At last the Glee students (mostly in their twenties but whatever) are graduating. Moving on, leaving us with touching goodbyes.
In the prom episode, Rachel was cast as the underdog who has nothing while Quinn has everything. Rachel, prima donna, has never really fit well as the underdog, and this year’s final few episodes emphasize how badly that role fits. Rachel’s “president of fourteen clubs,” spoiled daughter of doting parents, the girl who gets a second chance after she blows her audition—really, what doesn’t she have? Then with her arrival as prom queen, and a big send-off scream at graduation, she gets even more.
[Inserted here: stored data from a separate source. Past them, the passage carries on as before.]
Calculated properties

Calculations on gaseous As2⁺ (doublet, cation of: diarsenic) with ωB97X-D3(BJ) yield a Hirshfeld charge on each As atom of 0.50 e and a Hirshfeld spin population on each As atom of 0.50.
Calculations on gaseous As2⁻ (doublet, anion of: diarsenic) with ωB97X-D3(BJ) yield a Hirshfeld charge on each As atom of -0.50 e and a Hirshfeld spin population on each As atom of 0.50.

Computed values

gas-phase dissociative ionization e⁻ + tBuNHNH2 → (CH3)2CNHNH2 + CH3⁺ + 2 e⁻, parent molecule: tert-butylhydrazine; CCSD(T)//ωB97X-D3(BJ); thermochemical threshold at 0 K 13.29 eV
N2 adsorbed on Ru(0001) with a precoverage of 5.9 NH nm⁻², slab cell with a surface area of 1.02 nm²; rev-vdW-DF2 (remark: this method missed its lab check on clean surfaces); ΔE_ads (negative for stable adsorption) -0.84 eV; change in E_ads with respect to the pristine surface (positive = less strongly bound) -0.10 eV
wurtzite AlN(0001) film sandwiched between two Al(111) electrodes under short-circuit boundary conditions, 8 cation planes thick, fcc Al strained to fit the film, abrupt single-domain model, polarized from bottom to top, with one N moved from the film's outermost layer into the electrode at the top interface, one per 58 Å², neutral cell; LDA on r²SCAN+rVV10 geometries (remark: not checked against measurements; an electrode reconstructed); energy with that N displaced into the electrode, relative to leaving it in place 3.29 eV
Si4O5N2 in the amorphous state, reaction Si-O + NH3 → Si-NH2 + H-O of one molecule with one Si-O bond, attack on Si bonded to 2 O and 2 N, cleaving one 1.65 Å bond to O that bridges 2 Si at 91°, site chosen for low TS energy; PBE0-D3(BJ) on r²SCAN+rVV10 geometries (remark: a learned potential made the glass); calculated gamma-point energy gap of the simulation cell before exposure to the molecule 6.07 eV; calculated supercell band gap at Γ with the unreacted molecule nearby 5.96 eV; calculated transition-state band gap at Γ 6.05 eV; calculated Eg (supercell, Γ, product state) 6.16 eV
GaInO4Zn (space group R3m), Er_Ga, ordered structure, neutral charge state, defect concentration 1×10²⁰ cm⁻³; r²SCAN + T-matrix and Boltzmann transport (remark: this method missed its lab check; the real, disordered material conducts heat much less well); average inverse relaxation time for phonon-defect scattering at 0.5 THz (mass term only) 0.011 ns⁻¹; average inverse relaxation time for phonon-defect scattering at 1 THz (mass term only) 0.20 ns⁻¹; average inverse relaxation time for phonon-defect scattering at 1.5 THz (mass term only) 1.2 ns⁻¹; average inverse relaxation time for phonon-defect scattering at 2 THz (mass term only) 4.8 ns⁻¹; average inverse relaxation time for phonon-defect scattering at 3 THz (mass term only) 11 ns⁻¹; average inverse relaxation time for phonon-defect scattering at 4 THz (mass term only) 45 ns⁻¹
chromium–iridium neutral-atom pair in isolation, lowest-lying state found, unrestricted orbitals; scalar-relativistic r²SCAN (remark: spin-contaminated, so the true ground state's may differ); net number of unpaired spins at a separation of 2 Å 3
M-phase (P21/c) ZrO2 (010) film with 6 layers of metal ions and vacuum on both sides, both in-plane lattice parameters strained by -1.5%, bare faces; r²SCAN on r²SCAN+rVV10 geometries (remark: not checked against measurements); surface formation energy (mean of both faces, relative to the equally strained crystal) 1.37 J m-2; energy with respect to strain-free monoclinic bulk (P21/c) 389.3 meV per cation; energy of the equally strained parent crystal relative to the unstrained bulk monoclinic (P21/c) phase 18.6 meV per cation; size of the vacuum-level shift from one face to the other 0.00 eV
gaseous IrF(CO)3⁺, doublet, cation of: tricarbonylfluoroiridium; ωB97X-D3(BJ); q_Hirshfeld(Ir) 0.47 e; q_Hirshfeld(F) -0.24 e; least positive Hirshfeld partial charge among the CO ligands 0.20 e; most positive Hirshfeld fragment charge of any coordinated CO 0.29 e; Ir Hirshfeld spin population 0.93; F Hirshfeld spin population 0.05
the reaction Al(CH3CH(CH2)CH3)3(g) + Rh(acac)(CO)2(g) → RhAl(s) + CH3CCC(CH3)O(g) + 3 CH3C(CH2)CH3(g) + 2 CO(g) + H2(g) + H2O(g), acac: acetylacetonate; optB88-vdW//rev-vdW-DF2 (remark: this method missed its lab check, putting depositions too far uphill); reaction energy (electronic) 3.33 eV; thermodynamic driving force as ΔG of reaction at 200 °C, each gas at 1 bar -1.67 eV; thermodynamic driving force as ΔG of reaction at 300 °C, each gas at 1 bar -2.60 eV; thermodynamic driving force as ΔG of reaction at 400 °C, each gas at 1 bar -3.52 eV
one Sr atom on free-standing monolayer h-BN with a single B vacancy; rev-vdW-DF2 on r²SCAN+rVV10 geometries (remark: the same calculation in r2SCAN+rVV10 missed its lab check); E_bind at the most favourable binding site, free-atom reference, positive when bound 6.75 eV; penetration transition-state energy vs. free atom -2.26 eV; ΔE at the most stable site, relative to an adatom on the defect-free sheet -6.52 eV; relative energy of the pass-through transition state (zero: adatom on pristine sheet) -2.04 eV
In-Ga-Zn oxide (amorphous, 1:3:2 metal atomic ratio), O atom (neighbours Ga at 1.86 Å (which has 4 O), Ga at 1.94 Å (4 O), Zn at 2.17 Å (5 O), In at 2.20 Å (5 O)), defect-free quenched configuration #2, spectral broadening 1 eV, measured ZnO peak used as the energy calibration standard; r²SCAN with half a core hole (remark: such values missed their lab check; a learned potential made the glass); rising-edge energy at 0.25 Mb in the O K-edge absorption spectrum 532.86 eV; center of gravity of the O K-edge absorption from 528 to 548 eV 539.16 eV; E_peak (O K-edge XAS, peak 1 of 2) 535.7 eV; energy of the 2nd of 2 maxima in the oxygen K-edge X-ray absorption spectrum 538.0 eV
Co2Si2Zr (space group I4/mmm); r²SCAN + SOC + Boltzmann transport (remark: the same calculation in r2SCAN missed its lab check); electron-phonon resistivity at 295 K along [100] 17.6 μΩ-cm; electrical resistivity due to phonon scattering at 295 K, current along c 7.50 μΩ-cm; direction-averaged phonon-limited resistivity at 295 K 12.1 μΩ-cm
Al3Ir (space group P63/mmc); r²SCAN + SOC (remark: not checked against measurements; the lattice has imaginary phonons at 295 K in one or more functionals); ħ²ω_p² (Drude, E ∥ a) 10.0 eV²; squared Drude plasma frequency (ħω_p)² along c 12.2 eV²
vapor-phase ligand metathesis of TiI4 with Zn(C2H5)2 giving Ti(C2H5)I3 and Zn(C2H5)I; PBE0-D3(BJ)//ωB97X-D3(BJ) (remark: not checked against measurements; part of the path wasn't followed, so the barrier may be higher); enthalpy of the singlet transition state relative to the separated reactants at 298 K -10.5 kJ/mol
electron-induced loss of a singly charged fluorine cation from gas-phase MoH2F leaving neutral MoH2 and 2 free electrons; PBE0-D3(BJ)//ωB97X-D3(BJ) (remark: not checked against measurements); thermochemical threshold at 0 K 22.49 eV
interstitial O in amorphous In-Ga-Zn oxide (In:Ga:Zn = 2:1:3), at a site where it rests at charge 0 as a peroxide ion, with O bonded to In at 2.15 Å, In at 2.27 Å, and O bonded to Zn at 1.93 Å, Zn at 2.07 Å; DD-PBE0 (remark: a learned potential made the glass; not checked against measurements, and a related check on crystals missed; one site in one model); E_CBM - E(0/2-) 0.87 eV; E(0/2-) - E_VBM 1.94 eV
the reaction Ru(tmm)* → Ru* + tmm* on Al-terminated RuAl(100), tmm: trimethylenemethane; rev-vdW-DF2; length of the breaking Ru-C bond in the transition state 3.27 Å; magnitude of the imaginary frequency at the transition state in the rigid-slab approximation 75 cm-1; transition-state net Bader charge of the adsorbate -2.78 e; ZPE(TS) − ZPE(reactant state) -0.07 eV
wurtzite GaN containing 16.7 at.% lanthanum relative to total cations, Ga40La8N48 SQS (one configuration), (0001) film strained biaxially by -3%, homogeneous +P to -P or reverse switching through the layered hexagonal structure; r²SCAN (remark: not checked against measurements); ΔEsw (switching barrier) 439.6 meV per formula unit; energy of the polarization-reversed state with respect to the starting state, for a fixed dopant arrangement 11.5 meV per formula unit; switched charge density along c divided by two (Ps) 132.5 μC cm⁻²
cubic Sc2O3 (space group Ia-3), interstitial C, in the growth that favours it most, with chemical potentials relative to the elements of 0 eV for C; r²SCAN with HSE06 band edges (remark: a lower state may be missing; not checked against measurements); formation energy in the +3 charge state with the Fermi level at the valence band maximum -2.96 eV; formation energy in the +2 charge state with the Fermi level at the valence band maximum -0.82 eV; formation energy in the +1 charge state with the Fermi level at the valence band maximum 2.20 eV; formation energy in the 0 charge state with the Fermi level at the valence band maximum 5.85 eV; defect formation energy E^f for a mid-gap Fermi level 4.87 eV
gas-phase dissociative ionization e⁻ + SnCl4(NMe3) → SnCl4 + NMe3⁺ + 2 e⁻; B2GP-PLYP-D3(BJ)//ωB97X-D3(BJ) (remark: not checked against measurements); thermochemical threshold at 0 K 8.58 eV
wurtzite-type AlN(0001) capacitor with N-terminated NbN(111) electrodes at zero bias, tFE = 8 cation layers, NbN (rock salt) strained to the FE, abrupt interfaces, single domain; PBEsol with a finer k-mesh on r²SCAN+rVV10 geometries (remark: the same calculation in HSE06 missed its lab check; an electrode reconstructed); electron barrier height for polarization directed away from the interface 3.64 eV; Φn (P pointing toward the interface) 2.85 eV; hole barrier height for polarization directed away from the interface 0.55 eV; hole barrier height for polarization directed toward the interface 1.34 eV
clean C54-TiSi2(001), MoCl5 adsorbed on a full inhibitor layer of acetylacetone (enol) (bound by Hacac → C5H7O2* + H*; 2.6 per nm²), less one molecule per cell,, in-plane cell area 1.57 nm²; optB88-vdW//r²SCAN+rVV10 (remark: not checked against measurements; includes a rearrangement of the surface; the slab has a lower form); molecular ΔE_ads (negative for binding) -5.36 eV
NH2/NH-terminated amorphous Si3N4 (4.3 NH2/nm², 4.3 NH/nm²), reaction C2F3O2* + H* → CHF3 + CO2* at a full inhibitor layer of CF3COOH (bound by CF3COOH + NH2* → C2O2F3* + NH3; 3.4 per nm²), in-plane cell area 1.16 nm²; HSE06-D3(BJ)//r²SCAN+rVV10 (remark: r2SCAN+rVV10 missed its lab check on layers' densities and losses; its edge-sharing tetrahedra may be unusually reactive; one patch of a glass that a learned potential made; the slab has a lower form); reaction barrier 3.11 eV; energy of reaction to the adsorbed products -0.37 eV; energy change of reaction, with the gaseous product released from the surface 0.01 eV; energy cost of desorbing the volatile by-product 0.37 eV
In-Ga-Zn oxide (amorphous, 2:1:2 metal atomic ratio), O atom (bonded to 2 In and 1 Ga at 1.79 to 2.09 Å), quenched structure 4, no defects; HSE06 on r²SCAN geometries (remark: such values missed their lab check; a learned potential made the glass); NQCC C_Q for ¹⁷O 5.44 MHz
CaLiSn (space group P-6m2), DFT-r2SCAN optimised crystal structure; PBEsol + Boltzmann transport with a constant mean free path (remark: the same calculation in r2SCAN missed its lab check); single-band carrier concentration at 295 K from the absolute value of the mean RH 0.414 ×10²² cm⁻³; carrier Hall mobility normalised to a mean free path of 1 nm at 295 K 4.28 cm2/V·s
TS2 for aqueous Ge–O hydrolysis of Ge(OH)F2-OGe(OH)3 (GeO2 cluster model) by H2O, 3 further explicit waters, in pure water, associative path; at this point: Ge-O forms; ωB97M-V/SMD//B3LYP-D4; bond order (Wiberg) of the Ge–O linkage to the departing fragment 0.71; q_IAO(central Ge) 1.82 e; intrinsic atomic orbital (IAO) charge of the departing oxygen -0.94 e; Wiberg bond order (WBO) of the forming germanium–oxygen bond 0.04
bare Pnma-NiSi(010) (shortest cell edge along b), F atom (in CF2; bonded to C; one of 2 alike) of reacted CF3 (split into CF2 (on Si) and F (on Si)), surface concentration Γ = 0.89 nm⁻²; RPBE ΔSCF on r²SCAN+rVV10 geometries (remark: its lab check passed, but had no case like this; the thin slab distorts; the surface is metastable, as it has a lower form; other products may be lower); F 1s XPS peak position on a Fermi-referenced binding-energy scale calibrated with one measured line 685.91 eV
gaseous Be(OH)⁻, singlet, anion of: hydroxoberyllium; ωB97X-D3(BJ); harmonic frequency 1 of 3 (lowest to highest) 596 cm-1; harmonic frequency 2 of 3 (lowest to highest) 1032 cm-1; harmonic frequency 3 of 3 (lowest to highest) 3852 cm-1
cubic TeZn, Si_i; HSE06; r_min(Si–Zn), charge state q = +2 2.79 Å; r_min(Si–Zn), charge state q = 0 2.29 Å
amorphous In-Ga-Zn oxide (In:Ga:Zn = 1:4:1), In atom (bonded to 6 O at 2.14 to 2.27 Å), defect-free, quenched sample 1; LAK on r²SCAN geometries (remark: such values missed their lab check, which had only other elements; a learned potential made the glass); indium-115 quadrupolar coupling C_Q 92 MHz
3C-CSi, Be_C, charge state +4, off-site Be (interstitial–vacancy-like), free-carrier scattering neglected, defect concentration 1×10²⁰ cm⁻³, 300 K, RTA; PBEsol (partly with r²SCAN force constants) + T-matrix and Boltzmann transport (remark: the same calculation in r2SCAN missed its lab check on dopants that give free carriers; the defect's scattering is probably a little low; may not be converged in the phonon mesh; from a small supercell, whose images affect the defect strongly); 50% accumulation frequency of the lattice thermal conductivity 2.3 THz; phonon MFP at 50% thermal conductivity accumulation 1900 nm
loss of one H atom from adsorbed CH3CH(CH3)O to the Ni(111) surface, leaving CH3C(CH3)O* and H*; rev-vdW-DF2 (remark: this method missed its lab check); ETS − EIS, with the adsorbed reactant as initial state 0.86 eV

Tina makes a fair point with her disgust at being the real underdog, and this protest echoes one the audience might have—all the stars are leaving! Every character we truly adore is moving on, leaving us with the dreadlocks guy, Irish guy, and mean girl who started her own singing group. But take heart—Tina, with almost no personality, will be the lead singer, the new Rachel-Quinn-Santana-Mercedes character. I’m not excited. All right, we still get Blaine (who should be in college by now if the “Original Song” Sectionals episode is to make any sense) and the fascinating Unique. But they’re graduating all the strong characters and leaving hardly anyone who’s had any storyline at all. Sure the new kids can sing, but that’s less than half of each episode.
In the finale itself, the flashbacks to the very early episodes were fun and delightful, reminding us how far the characters have come. Likewise, having the students sing their goodbyes was a sweet way to have them exit. Kurt’s “I’ll Remember” was quite touching, especially as the other students sang back to him. And “Forever Young” was Will’s perfect goodbye to them all.
All the “surprises” of the students’ futures weren’t all that surprising, truth be told. Three acceptances would have been too pat. Nonetheless, Rachel’s perfect future and final soliloquy song were a bit much.
All the parents’ unconditional acceptance of their children’s singing careers is idealistic of course. They’re leaving their small midwestern high school to try to become famous singers and actors in the top cities of the US—a reasonable plot point given that the show is trying to inspire hopeful teens to reach for the top. But some parents wouldn’t want their kids gambling everything on such a slim chance. In the sudden ending, one detects preachiness—that teens are too young to get married, that if teens don’t get into their dream schools they should try again. It may not be perfect, but the ending is consistent with the rest of the storyline—every single character spends their final moments boosting Rachel to the top. One wonders what Glee will be like without her driving the plot.